MUSINGS - Future Industrial Relations (II)

 

In the first instalment of this extended essay, I advanced the view that even though many may have predicted the imminent demise of the workers’ organisation, given the individualisation of many 
of the floor of rights accorded to workers and the ongoing decline in union density or membership, coupled with an anti-union ideology on the part of many employers, this suggestion may be deemed in the words of Mark Twain “grossly exaggerated”, in light of the relative weakness of individual enforceability of workers’ rights; a weakness that may be cured by collective action, and the current global recession that is necessitating a new war on want especially for those workers at the bottom of the economic ladder.
 
Another factor that is likely to impact at least moderately on the modern workers’ organisation in future is that of increased globalisation, once aptly termed by former Vice-Chancellor of the University of the West Indies, Professor Rex Nettleford, as “a modern expression for an old obscenity”.
 
Among the challenges for the labour movement presented by globalisation and identified by Rolando Muck of Dublin City University in a 2010 article entitled “Globalisation and the Labour Movement: Challenges and Responses”, are the informalisation of labour, international migration, the routinisation of labour practices and a sustained attempt by capital to make the world’s workers pay for the collapse of the neoliberal globalisation model nearly a decade ago. 
 
He suggests, drawing on the Dutch experience, that trade union strategies to confront these challenges ought to include “the organisation of new workers hitherto unrepresented in the traditional union, a clear orientation towards social justice and a vigorous engagement in the battle of ideas in terms of a vision for an alternative social order”.
 
So far as labour migration is concerned, the Revised Treaty of Chaguaramas, the virtual Constitution of the nascent or stillborn Caribbean Single Market & Economy, already provides for lawful access to the labour market of member states of CARICOM for certain categories of workers from other member states. 
 
While these workers will have legitimate access to the labour market, not all migrant workers will satisfy this criterion.

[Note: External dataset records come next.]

Surrogate-model predictions

Compound  Method  Remark  W_sep [J m-2]
C2/m CoGe (001) grown on Pm-3m YAg (100)  ML-estimated r²SCAN+rVV10  -  3.99
Im-3m W (110) grown on P42/mnm MoO2 (101)  ML-estimated r²SCAN+rVV10  -  3.41
P63/mmc Re (10-10) grown on P4/mmm NbRu (110)  ML-estimated r²SCAN+rVV10  -  5.37
P4/mbm Mo3B2 (100) grown on Cmcm LaRh (010)  ML-estimated r²SCAN+rVV10  -  2.74
Pa-3 PdAs2 (100) grown on I4/mmm Pt2Si (112)  ML-estimated r²SCAN+rVV10  -  1.94
P21/m PbTi3O7 (100) grown on Pa-3 SrN2O6 (110)  ML-estimated r²SCAN+rVV10  -  0.28
Fm-3m Th(100) on F-43m NbFeSb(110)  ML-estimated r²SCAN+rVV10  this method failed a lab check: work of separation  3.07
P4/mbm Hf3Ge2 (100) grown on F-43m BeSe (110)  ML-estimated r²SCAN+rVV10  this method failed a lab check: work of separation  1.24
R-3m CsICl2 (11-20) grown on P-3m1 Ge2As2Te5 (0001)  ML-estimated r²SCAN+rVV10  -  0.23
Fddd TiSi2 (111) grown on Fm-3m Ca (110)  ML-estimated r²SCAN+rVV10  -  2.1
R-3c Ti2O3 (11-20) grown on P21/c ZrO2 (110)  ML-estimated r²SCAN+rVV10  this method failed a lab check: work of separation  1.66
I41/amd Sn (100) grown on F-43m YPtSb (110)  ML-estimated r²SCAN+rVV10  this method failed a lab check: work of separation  1.38
P-3m1 Ta2C (01-11) grown on I-42d CuInTe2 (103)  ML-estimated r²SCAN+rVV10  this method failed a lab check: work of separation  2.07
I4/mmm HfH2 (101) grown on P6/mmm YbSi2 (10-11)  ML-estimated r²SCAN+rVV10  -  1.7
Fm-3m Pt (100) grown on Pnnm FeSe2 (101)  ML-estimated r²SCAN+rVV10  this method failed a lab check: work of separation  2.32
P63/mmc Nb2AlC (0001) grown on P63/mmc Co (0001)  ML-estimated r²SCAN+rVV10  -  5.07
Pm-3m TiRu (100) grown on Fdd2 Sr3As4 (010)  ML-estimated r²SCAN+rVV10  this method failed a lab check: work of separation  3.01
Pa-3 RuTe2 (111) grown on P63/mmc BN (0001)  ML-estimated r²SCAN+rVV10  -  0.33
P63/mmc Re (10-11) grown on I4/mmm VNi3 (101)  ML-estimated r²SCAN+rVV10  -  5.73
Fm-3m TiN (100) grown on Pm-3m Ni3Si (111)  ML-estimated r²SCAN+rVV10  -  2.22
Pm-3n Mo3Ga (110) grown on Cmc21 Sr2Nb2O7 (010)  ML-estimated r²SCAN+rVV10  this method failed a lab check: work of separation  1.82
P-6m2 LiPd (10-11) grown on C2/c MgGeO3 (110)  ML-estimated r²SCAN+rVV10  this method failed a lab check: work of separation  1.27
PbF2 (111)–Sb (0001) interface  ML-estimated r²SCAN+rVV10  this method failed a lab check: a work of adhesion's change between two substrates  0.31
Pm-3m Ti3AlC (111) grown on Im-3m Na (100)  ML-estimated r²SCAN+rVV10  -  1.43
P63/mmc C (0001) grown on Pc Ag2ZnSiO4 (010)  ML-estimated r²SCAN+rVV10  this method failed a lab check: work of separation  0.44
I4/m Ti4O5(001) on I4/mmm In(001)  ML-estimated r²SCAN+rVV10  -  1.05
α-silicon nitride-type Si3N4 (0001)–CoAl (110) interface  ML-estimated r²SCAN+rVV10  this method failed its lab check  2.35
P-3m1 TiTe2 (0001) grown on P63/mmc NiAs (10-10)  ML-estimated r²SCAN+rVV10  -  0.37
Fd-3m ZrW2(100) on Pm-3n Nb3Pt(111)  ML-estimated r²SCAN+rVV10  -  5.18
P-3m1 SiTe2 (0001) grown on P-62m TaN (10-10)  ML-estimated r²SCAN+rVV10  -  2.31
Fm-3m ZrB12 (111) grown on P6/mmm La10Si8O3 (10-10)  ML-estimated r²SCAN+rVV10  -  3.31
ReO3 (110)–Tl (0001) interface  ML-estimated r²SCAN+rVV10  this method has passed no lab check, and failed one on pairs that react  0.72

How then is the workers’ organisation to treat with these individuals? Some unions in other jurisdictions have sought to organise such workers on the basis that “workers are workers are workers” in order to preclude the possibility of employers using their dubious status to undercut remuneration and other conditions of employment for local workers. 
 
It must be recognised however that sentiments of nationalism and nativism run deep and that the collision between these sentiments and humanity to strangers will ultimately determine the way forward for unions in this context. All this is, of course, subject to the legality of the employment in the first place, since it is in very limited circumstances only that any employment rights may be availed of under an illegal contract of employment. 
 
Additionally, public and private sector retrenchments test union strength, although the provisions of the Employment Rights Act, as witnessed in its recent decision concerning the unfair dismissal of the workers from the National Conservation Commission, do endow the representative union with some significant consultative rights in the entire process. 
 
There are more than a few who espouse the view that the historical struggle between capital and labour is now outdated and that the time has come for a partnered approach between them, directed towards an improvement of the economy through increased productivity.
 
According to one local writer, “Capital, often invested at tremendous risk, has a legitimate right to a fair return on investment…Labour, a key factor of production, has an equally legitimate right to a fair living wage and should not be forced to sell itself at increasingly marginal rated while capital earns supernormal profits…” It is not difficult to agree with this, even though it must be conceded that the devil of an optimal solution here is in the details. 
 
For instance, one vice-president of human and labour relations at Canadian Pacific Railroad suggests that if unions, traditionally perceived as representative of blue collar or public workers, are going to progress, “they’ve got to make it compelling for people to belong to that group that has an affiliation and an image for them that they can aspire to and be a part of…”
 
And while some see a role for unions in future – “If trade unions are permanently weakened and labour’s share of economic growth continues to decline, this could undermine the moral legitimacy of liberal democracy’, argues one writer, while another refers to Canadian studies that indicated  “around 50 000 people a year join a union for the first time in Canada across the country” – others are less sanguine. The chief economist with the Canadian Federation of Independent Business was minded to assert,   “The workplace’s evolving. We are seeing higher educated people, we’re seeing people who are more discerning with information and they are choosing that they’d much rather work in a non-unionised workplace than a unionised one. There is also a portion of unionised workers who would rather not be unionised. My question to the symposium then, as it is now to my readers appropriately altered – Which of these contrasting positions better apply to Barbados?
 
Postscript.
Congratulations to my former English teacher, Canon Ivor Jones, on reaching the 100th anniversary of his birth last week. Well lived, Sir!